Israeli leaders plan to name a new Jerusalem train station after U.S. President Donald Trump, due to his recent decision to recognize the holy city of Jerusalem as the capital of Israel.
"I decided to call the new train station which will be established in the Jewish Quarter near the Western Wall and the Temple Mount in the name of President Donald Trump, because of his historical and brave decision to recognize Jerusalem, the eternal capital of the Jewish people, as the capital of the state of Israel and his intention to move the American Embassy to Jerusalem," Israeli Minister of Transportation Yisrael Katz, told CNN.
While supporters of Zionism and Israeli leaders hailed Trump's decision, Palestinians and the international community condemned the U.S. President's declaration.
Despite U.S. threats, the United Nations General Assembly issued a stern rebuke to Trump's decision, with about two-thirds of the assembly voting in support of a resolution against the declaration last week.
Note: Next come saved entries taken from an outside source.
DFT results

Calculations on hexagonal PbCdOS in P6₃mc, #186 with r²SCAN yield an electron density of states mass of 0.44 m_e, an effective density of conduction states at 300 K of 7.2e+18 per cm³, a distance to the next conduction band of 0.49 eV, a hole mass of 1.3 m_e, a hole density of states mass of 4.5 m_e and an effective density of valence states at 300 K of 2.4e+20 per cm³.

Calculations on Na5MnZr2F15 in Cmcm with r²SCAN+U yield an electron density of states mass of 7.1 m_e, an effective density of conduction states at 300 K of 4.7e+20 per cm³, a distance to the next conduction band of its spin of 0.00 eV, a hole mass of 21 m_e, a hole density of states mass of 13 m_e and an effective density of valence states at 300 K of 1.2e+21 per cm³.

With r²SCAN+rVV10, we obtain for PbOsCl6 in C2/c an electron density of states mass of 10 m_e, an effective density of conduction states at 300 K of 8e+20 per cm³, a distance to the next conduction band of its spin of 0.00 eV, a hole mass of 7.5 m_e, a hole density of states mass of 5.9 m_e and an effective density of valence states at 300 K of 3.6e+20 per cm³.

Calculations on Ca2Zr3O8 in C2/m with r²SCAN yield an electron density of states mass of 1.3 m_e, an effective density of conduction states at 300 K of 3.7e+19 per cm³, a distance to the next conduction band of 0.37 eV, a hole mass of 2.6 m_e, a hole density of states mass of 7.2 m_e and an effective density of valence states at 300 K of 4.9e+20 per cm³.

Calculations on orthorhombic Sm₃RuO₇ in Amm2, #38 with r²SCAN yield an electron density of states mass of 4.3 m_e, an effective density of conduction states at 300 K of 2.3e+20 per cm³, a distance to the next conduction band of its spin of 0.00 eV, a hole mass of 12 m_e, a hole density of states mass of 9.5 m_e and an effective density of valence states at 300 K of 7.4e+20 per cm³.

Calculations on C11H11ClFeSi in Cc with r²SCAN+rVV10 yield an electron density of states mass of 10 m_e, an effective density of conduction states at 300 K of 8.3e+20 per cm³, a distance to the next conduction band of 0.00 eV, a hole density of states mass of 33 m_e, an effective density of valence states at 300 K of 4.6e+21 per cm³ and a distance to the next valence band of 0.00 eV.

With r²SCAN+U+rVV10, we obtain for triclinic Tl₂AgVBr₆ in P-1, #2 an electron density of states mass of 8.5 m_e, an effective density of conduction states at 300 K of 6.2e+20 per cm³, a distance to the next conduction band of its spin of 0.79 eV, a hole mass of 5.3 m_e, a hole density of states mass of 8.1 m_e and an effective density of valence states at 300 K of 5.8e+20 per cm³.

Calculations on Ag2GaAlO4 in P-3m1 with r²SCAN yield an electron density of states mass of 0.46 m_e, an effective density of conduction states at 300 K of 7.8e+18 per cm³, a distance to the next conduction band of 1.72 eV, a hole mass of 2.1 m_e, a hole density of states mass of 12 m_e and an effective density of valence states at 300 K of 1.1e+21 per cm³.

Calculations on orthorhombic Li₂AgSnF₈ in Cmmm, #65 with r²SCAN yield an electron density of states mass of 23 m_e, an effective density of conduction states at 300 K of 2.7e+21 per cm³, a distance to the next conduction band of its spin of 2.89 eV, a hole mass of 5.1 m_e, a hole density of states mass of 15 m_e and an effective density of valence states at 300 K of 1.5e+21 per cm³.

Calculations on Pa3NpN7 in Cmcm with r²SCAN yield an electron density of states mass of 3.2 m_e, an effective density of conduction states at 300 K of 1.4e+20 per cm³, a distance to the next conduction band of its spin of 0.00 eV, a distance to the conduction bottom of the other spin of 0.17 eV, a hole mass of 23 m_e and a hole density of states mass of 11 m_e.

With r²SCAN, we obtain for orthorhombic GdY₃V₄O₁₆ in C222, #21 an electron density of states mass of 0.91 m_e, an effective density of conduction states at 300 K of 2.2e+19 per cm³, a distance to the next conduction band of its spin of 0.36 eV, a distance to the conduction bottom of the other spin of 0.03 eV, a hole mass of 4.6 m_e and a hole density of states mass of 6.0 m_e.

With r²SCAN+U+rVV10, we obtain for monoclinic RbCo₂ScBr₈ in C2/m, #12 an electron density of states mass of 9.1 m_e, an effective density of conduction states at 300 K of 6.9e+20 per cm³, a distance to the next conduction band of its spin of 0.06 eV, a hole mass of 5.2 m_e, a hole density of states mass of 5.7 m_e and an effective density of valence states at 300 K of 3.4e+20 per cm³.

Calculations on C32H22F2N6NiS4 in P-1 with r²SCAN+rVV10 yield an electron density of states mass of 9.9 m_e, an effective density of conduction states at 300 K of 7.8e+20 per cm³, a distance to the next conduction band of 0.04 eV, a hole density of states mass of 16 m_e, an effective density of valence states at 300 K of 1.6e+21 per cm³ and a distance to the next valence band of 0.15 eV.

Calculations on Li3Y3ZrSe8 in R-3m with r²SCAN yield an electron density of states mass of 0.71 m_e, an effective density of conduction states at 300 K of 1.5e+19 per cm³, a distance to the next conduction band of 0.07 eV, a hole mass of 0.85 m_e, a hole density of states mass of 2.5 m_e and an effective density of valence states at 300 K of 9.9e+19 per cm³.

With r²SCAN+rVV10, we obtain for tetragonal C₄H₁₆Cl₂N₈NiS₄ in I4, #79 an electron density of states mass of 9.8 m_e, an effective density of conduction states at 300 K of 7.7e+20 per cm³, a distance to the next conduction band of its spin of 0.09 eV, a hole mass of 21 m_e, a hole density of states mass of 12 m_e and an effective density of valence states at 300 K of 1e+21 per cm³.

Calculations on monoclinic BaZnB₂O₅ in C2, #5 with r²SCAN yield an electron density of states mass of 0.52 m_e, an effective density of conduction states at 300 K of 9.5e+18 per cm³, a distance to the next conduction band of 1.90 eV, a hole mass of 3.6 m_e, a hole density of states mass of 7.5 m_e and an effective density of valence states at 300 K of 5.1e+20 per cm³.

Calculations on trigonal NaLiNbCl₆ in P-31c, #163 with r²SCAN+rVV10 yield an electron density of states mass of 3.8 m_e, an effective density of conduction states at 300 K of 1.9e+20 per cm³, a distance to the next conduction band of its spin of 0.00 eV, a distance to the conduction bottom of the other spin of 0.45 eV, a hole mass of 4.5 m_e and a hole density of states mass of 2.7 m_e.

Calculations on langasite-type Sr₃Ga₃TaSi₂O₁₄ with r²SCAN yield an electron density of states mass of 0.72 m_e, an effective density of conduction states at 300 K of 1.5e+19 per cm³, a distance to the next conduction band of 0.74 eV, a hole mass of 5.6 m_e, a hole density of states mass of 13 m_e and an effective density of valence states at 300 K of 1.2e+21 per cm³.

Calculations on monoclinic BaCoTaO₅ in C2/c, #15 with r²SCAN+U yield an electron density of states mass of 13 m_e, an effective density of conduction states at 300 K of 1.1e+21 per cm³, a distance to the next conduction band of its spin of 0.00 eV, a hole mass of 4.6 m_e, a hole density of states mass of 7.9 m_e and an effective density of valence states at 300 K of 5.5e+20 per cm³.

With r²SCAN, we obtain for tetragonal ordered Cs₀.₅Rb₀.₅ClF in I4mm, #107 an electron density of states mass of 3.1 m_e, an effective density of conduction states at 300 K of 1.3e+20 per cm³, a distance to the next conduction band of 2.61 eV, a hole mass of 5.1 m_e, a hole density of states mass of 16 m_e and an effective density of valence states at 300 K of 1.7e+21 per cm³.

With r²SCAN+U, we obtain for trigonal CaCeInCl₆ in P-31c, #163 an electron density of states mass of 34 m_e, an effective density of conduction states at 300 K of 5e+21 per cm³, a distance to the next conduction band of its spin of 0.00 eV, a distance to the conduction bottom of the other spin of 0.83 eV, a hole density of states mass of 22 m_e and an effective density of valence states at 300 K of 2.5e+21 per cm³.

With r²SCAN+U, we obtain for tetragonal Ba₄Sn₃MoO₁₂ in I4/mmm, #139 an electron density of states mass of 5.8 m_e, an effective density of conduction states at 300 K of 3.5e+20 per cm³, a distance to the next conduction band of its spin of 0.14 eV, a hole mass of 6.8 m_e, a hole density of states mass of 8.0 m_e and an effective density of valence states at 300 K of 5.7e+20 per cm³.

Calculations on tetragonal Ba₄SnTe₅ in I4, #79 with r²SCAN+rVV10 yield an electron density of states mass of 0.86 m_e, an effective density of conduction states at 300 K of 2e+19 per cm³, a distance to the next conduction band of 0.33 eV, a hole mass of 1.8 m_e, a hole density of states mass of 5.3 m_e and an effective density of valence states at 300 K of 3e+20 per cm³.

With r²SCAN+U, we obtain for tetragonal AlCrIrO₆ in P4₂nm, #102 an electron density of states mass of 5.7 m_e, an effective density of conduction states at 300 K of 3.5e+20 per cm³, a distance to the next conduction band of its spin of 0.07 eV, a hole mass of 2.4 m_e, a hole density of states mass of 6.2 m_e and an effective density of valence states at 300 K of 3.9e+20 per cm³.

With r²SCAN+rVV10, we obtain for CsSrBr2Cl in P4/mbm an electron density of states mass of 0.38 m_e, an effective density of conduction states at 300 K of 6e+18 per cm³, a distance to the next conduction band of 0.64 eV, a hole mass of 4.1 m_e, a hole density of states mass of 6.9 m_e and an effective density of valence states at 300 K of 4.5e+20 per cm³.

Calculations on monoclinic TlErP₂Se₆ in P2₁, #4 with r²SCAN+rVV10 yield an electron density of states mass of 1.6 m_e, an effective density of conduction states at 300 K of 5e+19 per cm³, a distance to the next conduction band of 0.32 eV, a hole mass of 1.0 m_e, a hole density of states mass of 1.1 m_e and an effective density of valence states at 300 K of 2.9e+19 per cm³.

With r²SCAN+rVV10, we obtain for monoclinic Tl₂ErYSe₄ in P2/m, #10 an electron density of states mass of 2.2 m_e, an effective density of conduction states at 300 K of 8.4e+19 per cm³, a distance to the next conduction band of 0.00 eV, a hole mass of 0.28 m_e, a hole density of states mass of 0.31 m_e and an effective density of valence states at 300 K of 4.3e+18 per cm³.

Calculations on monoclinic Tl₅US₅ in C2/m, #12 with r²SCAN+rVV10 yield an electron density of states mass of 4.7 m_e, an effective density of conduction states at 300 K of 2.5e+20 per cm³, a distance to the next conduction band of its spin of 0.09 eV, a hole mass of 45 m_e, a hole density of states mass of 15 m_e and an effective density of valence states at 300 K of 1.4e+21 per cm³.

Calculations on cubic Na₆FeBr₂Cl₆ in Fm-3m, #225 with r²SCAN+U+rVV10 yield an electron density of states mass of 17 m_e, an effective density of conduction states at 300 K of 1.7e+21 per cm³, a distance to the next conduction band of its spin of 0.20 eV, a hole density of states mass of 19 m_e, an effective density of valence states at 300 K of 2e+21 per cm³ and a distance to the next valence band of its spin of 0.70 eV.

Calculations on hexagonal SrNiO₃ with r²SCAN+U yield an electron density of states mass of 5.3 m_e, an effective density of conduction states at 300 K of 3e+20 per cm³, a distance to the next conduction band of 0.00 eV, a hole mass of 2.0 m_e, a hole density of states mass of 1.9 m_e and an effective density of valence states at 300 K of 6.8e+19 per cm³.

Calculations on triclinic BiFeVO₅ in P-1, #2 with r²SCAN+U yield an electron density of states mass of 5.8 m_e, an effective density of conduction states at 300 K of 3.5e+20 per cm³, a distance to the next conduction band of its spin of 0.04 eV, a hole mass of 18 m_e, a hole density of states mass of 10 m_e and an effective density of valence states at 300 K of 8e+20 per cm³.

With r²SCAN, we obtain for Na5AlS4 in P21/m an electron density of states mass of 0.32 m_e, an effective density of conduction states at 300 K of 4.6e+18 per cm³, a distance to the next conduction band of 1.23 eV, a hole mass of 4.5 m_e, a hole density of states mass of 5.8 m_e and an effective density of valence states at 300 K of 3.5e+20 per cm³.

Only nine countries – including the U.S. and Israel – voted against the resolution.
The vote followed a rebuke from the U.N. Security Council last Monday, which saw all its members, except the U.S., vote in favor of a similar resolution. Despite the 14 to 1 vote, the U.S. has veto power on the council – along with France, Russia, China, and the United Kingdom – meaning the resolution did not pass.
While a resolution from the U.N. General Assembly holds less weight than one passed by the U.N. Security Council, last week's vote clearly demonstrates where the majority of the world stands when it comes to Palestine and Israel.
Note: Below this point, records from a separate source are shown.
First-principles data

MgZn3S2Se2 (space group P3m1), (11-20) surface, 6.0 Å film
functional: PW91
E$_{vac}$ − E$_{VBM}$: 6.04 eV

ordered PbS$_{0.5}$Se$_{0.5}$ (space group Pmmn), (100) face, 8.6 Å film
functional: HSE06@PBE
E$_{vac}$ − E$_{VBM}$: 5.13 eV

α-SnO, 2D sheet, 2 layers
functional: PBE+D3
E$_{vac}$ − E$_{VBM}$: 4.52 eV
measured: SnO (P4/nmm): ionisation energy 4.65 eV (film, p-type, measured in air, photoelectron spectroscopy in air)

2H-WTe$_2$ (space group P6$_3$/mmc), 2D sheet, 2 layers
functional: rev-vdW-DF2
E$_{vac}$ − E$_{VBM}$: 4.83 eV

ordered In$_2$S$_{1.5}$Te$_{1.5}$ (space group Cm), 2D sheet, 2 layers
functional: DFT (LDA)
remark: doubtful
E$_{vac}$ − E$_{VBM}$: 5.52 eV

SiO$_2$, (0001) slab, about 9 Å thick, with Se for the outermost O
functional: WC
E$_{vac}$ − E$_{VBM}$: 6.43 eV

YTeCl (space group P6$_3$mc), (11$\bar{2}$0) face, 4.2 Å film
functional: DFT-PBEsol
E$_{vac}$ − E$_{VBM}$: 5.80 eV

anatase TiO$_2$, (110) face, 4.0 Å film
functional: WC
E$_{vac}$ − E$_{VBM}$: 6.02 eV
measured: TiO2 (anatase, I41/amd): ionisation energy 7.3 eV (valence band maximum relative to vacuum)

The new train station is still just in the planning stage and would require an extension to Israel's soon-to-open high-speed rail line, according to CNBC. If the plan goes through, the line would extend to Jerusalem's Western Wall – a holy site for Jews.
Trump became the first sitting U.S. president to visit the iconic wall earlier this year.
Such an extension would draw significant backlash, however, as it would require tunneling below central Jerusalem and the politically and historically sensitive Old City.
Going ahead with the plan will likely draw outcry from the international community, which does not recognize Israeli sovereignty over East Jerusalem.
Israeli Transportation Ministry spokesman Avner Ovadia said the extension would cost an estimated $700 million and would take about four years to complete.